Administration officials said they were on top of the accident from the first day. A declaration of national significance — opening the way for greater government involvement — came nine days later, when a new leak was discovered and it was determined that far more oil was leaking from the site than initially estimated.

Obama’s visit to the region
On Sunday, President Barack Obama traveled to southeastern Louisiana to reassure fishermen and others on the Gulf Coast that the government is doing all it can as masses of oil from a pipeline rupture endanger fisheries, oyster beds and beaches.

“Your government will do whatever it takes for as long as it takes to stop this crisis,” Obama said. “We’re dealing with a massive and potentially unprecedented environmental disaster.”

Obama took a brief helicopter tour to view the kinds of marshlands and estuaries threatened by the spill. High winds prevented him from flying over the 30-mile spill itself.

The leaking oil imperils not only the environment but an abundant fishing industry, which Obama called “the heartbeat of the region’s economic life.” In front of a cabin and recreational vehicle park was a plywood sign pleading, “Obama Send Help!!!!”

“We’re going to do everything in our power to protect our natural resources, compensate those who have been harmed, rebuild what has been damaged and help this region persevere like it has done so many times before,” Obama said.

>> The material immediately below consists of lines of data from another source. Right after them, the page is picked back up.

{"formula": "InBNP", "sg": "P3m1", "xc": "PBEsol", "lattice constant a [Å]": 3.340, "lattice constant c [Å]": 5.678, "density [g/cm³]": 5.166, "mean distance to the nearest neighbour [Å]": 1.815, "mean distance from P to its 3 nearest neighbours [Å]": 2.056}
{"formula": "zincblende zinc sulfide", "sg": "F-43m", "case": "(110) surface, 3.8 Å thick film", "xc": "HSE06@PBE", "ionization potential [eV]": 7.00, "measured": "ionisation energy 7.5 eV ((110) face, photoemission)"}
{"formula": "chromium silicon telluride", "case": "neutral antisite silicon on the chromium sublattice in a sheet, 30-atom host supercell", "xc": "PBEsol", "work function [eV]": 4.49}
{"formula": "InGaSeS", "case": "sheet", "xc": "r2SCAN", "remark": "doubtful", "ionization potential [eV]": 6.54}
{"formula": "ZrGeSi₄N₈", "sg": "C2/m", "case": "neutral antisite zirconium on the germanium sublattice, 56-atom host supercell", "xc": "LAK", "computed widest gap near the Fermi level [eV]": 1.937, "computed gap between filled and empty levels [eV]": 1.937}
{"formula": "RhAl", "sg": "R-3m", "xc": "rVV10", "volume [Å³/atom]": 13.8}
{"formula": "SnMn₂W", "sg": "Fm-3m", "case": "(110) surface, 4.3 Å thick film", "xc": "r2SCAN", "remark": "doubtful", "density of states within about 0.2 eV of the Fermi level [states/eV per atom]": 1.567}
{"formula": "BiSb5Te9", "sg": "Cm", "case": "sheet, 2 layers", "xc": "r2SCAN+D3(BJ)", "electron effective mass [m_e]": 0.10}
{"formula": "WS3", "sg": "P4/ncc", "xc": "LDA", "remark": "doubtful: it includes the strain energy of another functional's geometry", "formation energy [eV/atom]": -0.46}
{"formula": "Al₂GaIn₂As₅", "sg": "R3m", "xc": "PET-OMAD-S+D3(BJ) (machine-learned potential)", "lowest optical phonon at the zone centre (negative if imaginary) [cm⁻¹]": 30.80}
{"formula": "Cd2SO", "sg": "P4/mmm", "xc": "LDA", "shear modulus (Hill average) [GPa]": 44.04, "Young's modulus (Hill average) [GPa]": 117.3, "Poisson's ratio (Hill average)": 0.332, "longitudinal speed of sound in a polycrystal [km/s]": 4.934, "transverse speed of sound in a polycrystal [km/s]": 2.477, "elastic Debye temperature [K]": 329.7}
{"formula": "Al₄GaIn₃P₆As₂", "sg": "Pm", "xc": "PBE+D3", "remark": "doubtful: it includes the strain energy of another functional's geometry", "energy of mixing from Ga2Al2P3As and In2Al2P3As in the Pm structure [meV/atom]": 9.070}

Calculated properties

compound	symmetry	case	functional	remark	result
(-111)-oriented monoclinic HfO2 after surface hydroxylation (2.3 × 10¹⁴ terminal and 2.3 × 10¹⁴ bridging OH groups/cm²)	-	C atom (bonded to H, O and 2 C) of intact adsorbed iPrOH, coverage 0.76 per nm²	r2SCAN ΔSCF on r2SCAN+rVV10 geometries	not checked against measurements	core-level C 1s binding-energy shift (relative to C bonded to H, O and 2 C in gaseous iPrOH) -0.58 eV; initial-state part of the C 1s shift (relative to C bonded to H, O and 2 C in gaseous iPrOH) 0.70 eV; final-state (screening) part of the C 1s shift (relative to C bonded to H, O and 2 C in gaseous iPrOH) -1.28 eV
hydroxyl-covered wurtzite-type ZnO(0001) bearing 5.6 bridge-bonded OH groups per square nanometer	-	C atom (in C2H6Al; bonded to 3 H and Al; C-Al 2.00 Å) of reacted AlMe2Cl (split into C2H6Al (on O) and Cl (on Zn)), coverage 0.92 per nm²	HSE06 ΔSCF on r2SCAN+rVV10 geometries	not checked against measurements; the slab has an unscreened polarization field; other products may be lower	shift in C 1s binding energy from that of C bonded to 3 H and Al in gas-phase dimethylaluminum chloride (DMAC) -3.31 eV
am-SiO2 with a surface concentration of 4.1 Si-CH3 moieties per nm²	-	C atom (in C4H8O; bonded to 2 H and 2 C; one of 2 alike) of reacted butanal (turned into C5H11O (with CH3 from the slab, on Si)), coverage 0.69 per nm²	r2SCAN ΔSCF on r2SCAN+rVV10 geometries	not checked against measurements; one small patch, and a learned potential made the glass; other products may be lower	core-level C 1s binding-energy shift (relative to C bonded to 2 H and 2 C in gaseous butanal, 1.50 and 1.52 Å from its heavy neighbours) -1.74 eV; initial-state part of the C 1s shift (relative to C bonded to 2 H and 2 C in gaseous butanal, 1.50 and 1.52 Å from its heavy neighbours) -0.86 eV; final-state (screening) part of the C 1s shift (relative to C bonded to 2 H and 2 C in gaseous butanal, 1.50 and 1.52 Å from its heavy neighbours) -0.88 eV
Ru(0001) with 1 ML of H in fcc sites	-	C atom (in C2H3; bonded to H and C, and to 3 Ru of the surface) of reacted C2H2 (turned into C2H3 (with H from the slab, on Ru)), coverage 0.99 per nm²	RPBE ΔSCF on r2SCAN+rVV10 geometries	not checked against measurements; other products may be lower	ΔE_B(C 1s) relative to C2H2(g) (C bound to H and C) after adding Φ of the adsorbate-free surface -2.49 eV
bare (111)-oriented iridium surface	-	C atom (bonded to 3 H and C; C-C 1.52 Å) of intact adsorbed Ru(EtCp)2, coverage 0.98 per nm²	PBEsol ΔSCF on r2SCAN+rVV10 geometries	not checked against measurements; partly dissociated, with a bond stretched by over 18%; at best metastable, as a reacted form is lower; the hole is probably overscreened in this small cell	core-level C 1s binding-energy shift (relative to C bonded to 3 H and C in gaseous Ru(EtCp)2, after adding the adsorbate-free surface's work function) -0.08 eV
pristine RuAl (110) facet	-	C atom (bonded to 3 H and Si; one of 2 alike) of intact adsorbed SiMe2(NMe2)2, coverage 1.00 per nm²	r2SCAN ΔSCF on r2SCAN+rVV10 geometries	not checked against measurements; the hole is probably overscreened in this small cell	vacuum-referenced C 1s binding-energy shift (work function of the adsorbate-free surface added) vs. gas-phase SiMe2(NMe2)2 (C bonded to 3 H and Si) -0.30 eV; final-state (screening) part of the C 1s shift (relative to C bonded to 3 H and Si in gaseous SiMe2(NMe2)2, after adding the adsorbate-free surface's work function) -2.07 eV
bare C54-TiSi2(001)	-	C atom (in C4F5; bonded to 2 F and 2 C; one of 2 alike) of reacted octafluorocyclobutane (split into F (on Ti), C4F5 (on Ti) and 2 × F (on Si and Ti)), coverage 0.64 per nm²	RPBE ΔSCF on r2SCAN+rVV10 geometries	not checked against measurements; the thin slab distorts; the surface is metastable, as it has a lower form; other products may be lower	core-level C 1s binding-energy shift (relative to C bonded to 2 F and 2 C in gaseous C4F8, after adding the adsorbate-free surface's work function) -4.23 eV
SiO2/4H-SiC (polar faces)	-	added C atom (bonded to 4 Si at 1.80 to 1.93 Å; 5.9 Å into the 4H-SiC from the interface at the C face (000-1) of 4H-SiC) at interstitial C (charge -2; 5.9 Å into the 4H-SiC from the interface at the C face (000-1) of 4H-SiC) in a stack	PBEsol ΔSCF on HSE06 geometries	atoms' shifts narrowly missed their lab check; one small model of the interface; includes a wider rearrangement of the stack; atoms move off their sites	C 1s XPS peak shift toward higher binding energy relative to the mean line inside defect-free 4H-SiC -1.38 eV; C 1s initial-state shift with respect to the average binding energy in the interior of the 4H-SiC without the defect -1.32 eV; final-state contribution to the C 1s core-level shift relative to the mean line inside defect-free 4H-SiC -0.06 eV
bare (110)-oriented molybdenum surface	-	C atom (in C4F4; bonded to C and F, and to 3 Mo of the surface) of reacted hexafluorobutadiene (split into C4F4 (on Mo) and 2 × F (on Mo)), coverage 0.89 per nm²	PBEsol ΔSCF on r2SCAN+rVV10 geometries	not checked against measurements; other products may be lower	C 1s core-level shift relative to C bonded to 2 F and one C in gas-phase C4F6 after adding the work function of the adsorbate-free surface -5.76 eV
Si(100)-(2×1):F with F–Si–Si–F dimers	-	C atom (in C2H6Ga; bonded to 3 H and Ga; one of 2 alike) of reacted GaMe3 (split into C2H6Ga (on Si) and CH3 (on Si)), coverage 0.85 per nm²	HSE06 ΔSCF on r2SCAN+rVV10 geometries	not checked against measurements; other products may be lower	ΔE_B(C 1s) relative to gas-phase TMGa (C bound to 3 H and Ga) -0.25 eV
amorphous Al2O3 surface at a coverage of 7.2 OH per nm²	-	C atom (in CH3; bonded to 3 H, and to Al of the surface) of reacted InMe3 (split into C2H6In (on O) and CH3 (on Al)), coverage 0.90 per nm²	HSE06 ΔSCF on r2SCAN+rVV10 geometries	not checked against measurements; one small patch, and a learned potential made the glass; the surface is metastable, as it has a lower form; other products may be lower	ΔBE(C 1s) vs. C bonded to 3 H and In in InMe3(g) -1.48 eV
β-Si3N4(0001) (6.0 NH2/nm², 6.0 NH/nm²)	-	C atom (in C13H17HfO; bonded to 3 H and C; one of 2 alike) of the adsorbed product of the step N-H* + Hf(MeCp)2Me(OMe) → N-Hf(MeCp)2(OMe)* + CH4, coverage 0.67 per nm²	PBEsol ΔSCF on r2SCAN+rVV10 geometries	not checked against measurements; the product may have lower forms	core-level C 1s binding-energy shift (relative to C bonded to 3 H and C in gaseous Hf(MeCp)2Me(OMe)) -0.75 eV
amorphous InGaZnO4 surface at a coverage of 6.9 OH per nm²	-	C atom (bonded to 3 H and N; one of 8 alike) of intact adsorbed Zr(NMe2)4, coverage 0.86 per nm²	PBEsol ΔSCF on r2SCAN+rVV10 geometries	not checked against measurements; one small patch, and a learned potential made the glass; the surface is metastable, as it has a lower form; at best metastable, as a reacted form is lower	core-level shift (CLS) of C 1s relative to C with 3 H and one N as bonded neighbours in the isolated Zr(NMe2)4 molecule -0.47 eV
Si0.5Ge0.5(100)-(2×1), with one H on each dimer atom	-	C atom (in CH3; bonded to 3 H, and to Si of the surface) of reacted GaMe3 (split into C2H6Ga (on Ge) and CH3 (on Si)), coverage 0.82 per nm²	HSE06 ΔSCF on r2SCAN+rVV10 geometries	not checked against measurements; one random arrangement of the alloy; other products may be lower	ΔE_B(C 1s) relative to gas-phase TMGa (C bound to 3 H and Ga) -0.52 eV
bare bixbyite Y2O3(111)	-	C atom (in C2H3O2; bonded to 3 H and C) of reacted acetic acid (split into C2H3O2 (on Y) and H (on O)), coverage 0.52 per nm²	r2SCAN ΔSCF on r2SCAN+rVV10 geometries	not checked against measurements; other products may be lower	C 1s core-level shift (CLS) from the line of C with bonds to 3 H and to C in gas-phase AcOH -1.05 eV; initial-state contribution to the C 1s core-level shift relative to C bonded to 3 H and C in gas-phase AcOH 0.03 eV; ΔBE_final-state(C 1s) vs. C bonded to 3 H and C in AcOH(g) -1.08 eV
pristine GaN (10-10) facet	-	C atom (in CH3O; bonded to 3 H and O) of reacted MeOH (split into CH3O (on Ga) and H (on N)), coverage 1.01 per nm²	HSE06 ΔSCF on r2SCAN+rVV10 geometries	not checked against measurements; other products may be lower	C 1s core-level shift (CLS) with respect to carbon bonded to 3 H and one O in the free methanol molecule -2.29 eV
4H-SiC	P63mc	P on Si's site next to interstitial O, 4H polytype, charge -1, on the Si site with 4 C at 1.88 to 1.89 Å, atom: C with 3 Si at 1.86 to 1.98 Å, 1 P at 1.88 Å and 1 O at 2.28 Å, 1.9 Å from the defect	r2SCAN ΔSCF	such values missed their lab check	C 1s XPS chemical shift vs. the equivalent site in the defect-free crystal -0.23 eV; C 1s binding energy minus its site-averaged value in the defect-free lattice -0.25 eV; initial-state term of ΔE_B(C 1s) (defective minus perfect crystal, same site) -0.13 eV; final-state term of the C 1s CLS (referenced to the equivalent site in the defect-free bulk) -0.10 eV
hydroxylated (-111) surface of monoclinic ZrO2 with 4.5 bridging OH groups per nm²	-	C atom (in C7H12NOZr; bonded to H, 2 C and Zr; one of 5 alike) of the adsorbed product of the step O-Zr(C5H5)(NMe2)2* + H2O → O-Zr(C5H5)(NMe2)(OH)* + HNMe2 (earlier: ZrCp(NMe2)3 binds at O-H and loses NMe2 as HNMe2), coverage 0.75 per nm²	r2SCAN ΔSCF on r2SCAN+rVV10 geometries	not checked against measurements; the product may have lower forms	core-level C 1s binding-energy shift (relative to C bonded to H, 2 C and Zr in gaseous ZrCp(NMe2)3) -0.38 eV; initial-state part of the C 1s shift (relative to C bonded to H, 2 C and Zr in gaseous ZrCp(NMe2)3) 0.41 eV; final-state (screening) part of the C 1s shift (relative to C bonded to H, 2 C and Zr in gaseous ZrCp(NMe2)3) -0.79 eV
bare NiSi(010), in the setting Pnma, whose b is the shortest axis	-	C atom (in CO; bonded to O, and to Ni of the surface) of reacted Mo(CO)6 (split into C5MoO5 (on Ni and Si) and CO (on Ni)), coverage 0.89 per nm²	r2SCAN ΔSCF on r2SCAN+rVV10 geometries	not checked against measurements; the thin slab distorts; the surface is metastable, as it has a lower form; other products may be lower	chemical shift ΔE_b of the C 1s photoelectron line after adding the work function of the surface without adsorbates, taking C attached to O and Mo in gas-phase Mo hexacarbonyl as zero -2.39 eV; initial-state part of the C 1s shift (relative to C bonded to O and Mo in gaseous hexacarbonylmolybdenum, after adding the adsorbate-free surface's work function) 0.02 eV; final-state (screening) part of the C 1s shift (relative to C bonded to O and Mo in gaseous hexacarbonylmolybdenum, after adding the adsorbate-free surface's work function) -2.41 eV
bare (111)-oriented platinum surface	-	C atom (in C8H10O2Ru; bonded to 2 H, C and Ru; one of 2 alike) of the adsorbed product of the step Ru(dmbd)(CO)3 → Ru(dmbd)(CO)2* + CO* (dmbd = 2,3-dimethylbutadiene), coverage 0.94 per nm²	RPBE ΔSCF on r2SCAN+rVV10 geometries	not checked against measurements; the program warned about the relaxation's electronic state; the product may have lower forms	core-level C 1s binding-energy shift (relative to C bonded to 2 H, C and Ru in gaseous Ru(dmbd)(CO)3, after adding the adsorbate-free surface's work function) -0.87 eV
bare (111)-oriented rhodium surface	-	C atom (in C2H6Al; bonded to 3 H and Al, and to Rh of the surface) of reacted AlHMe2 (split into C2H6Al (on Rh) and H (on Rh)), coverage 1.01 per nm²	r2SCAN ΔSCF on r2SCAN+rVV10 geometries	not checked against measurements; other products may be lower	core-level C 1s binding-energy shift (relative to C bonded to 3 H and Al in gaseous AlHMe2, after adding the adsorbate-free surface's work function) -1.07 eV; initial-state part of the C 1s shift (relative to C bonded to 3 H and Al in gaseous AlHMe2, after adding the adsorbate-free surface's work function) 2.05 eV; final-state (screening) part of the C 1s shift (relative to C bonded to 3 H and Al in gaseous AlHMe2, after adding the adsorbate-free surface's work function) -3.12 eV
clean Si-Co-Si trilayer-terminated CoSi2(111)	-	C atom (in CH3; bonded to 3 H, and to Si of the surface) of reacted ZnMe2 (split into CH3Zn (on Co) and CH3 (on Si)), coverage 0.91 per nm²	PBEsol ΔSCF on r2SCAN+rVV10 geometries	not checked against measurements; other products may be lower	core-level C 1s binding-energy shift (relative to C bonded to 3 H and Zn in gaseous ZnMe2, after adding the adsorbate-free surface's work function) -1.20 eV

It appeared little could be done in the short term to stem the oil flow, which was also drifting toward the beaches of neighboring Mississippi and farther east along the Florida Panhandle. Obama said the slick was 9 miles off the southeastern Louisiana coast.

Politics of the disaster
An investigation is under way into the cause of the April 20 well explosion and, depending on its outcome, questions may be raised about whether federal regulation of offshore rigs operating in extremely deep waters is sufficient and whether the government is requiring the best available technology to shut off such wells in event of a blowout.

Administration officials have been at pains to explain that Obama’s late March decision to expand offshore oil exploration could be altered as a result of the spill and that stricter safety rules would doubtless be written into leases.

In reality, oil companies and the government lack the technology to prevent the damage from a well gushing oil, killing wildlife and tainting a delicate ecosystem.

Even if the oil stays mostly offshore, the consequences could be dire for sea turtles, dolphins and other deepwater marine life — and microscopic plankton and tiny creatures that are a staple of larger animals’ diets.

Moby Solangi, director of the Institute for Marine Mammal Studies in Gulfport, Miss., said at least 20 dead sea turtles were found on the state’s beaches. He said it’s too soon to say whether oil contamination killed them but that it is unusual to have them turning up across such a wide stretch of coast, nearly 30 miles.

Some experts also have said oil could get into the Gulf Stream and flow to the beaches of Florida — and potentially whip around the state’s southern tip and up the Eastern Seaboard. Tourist-magnet beaches and countless wildlife could be ruined.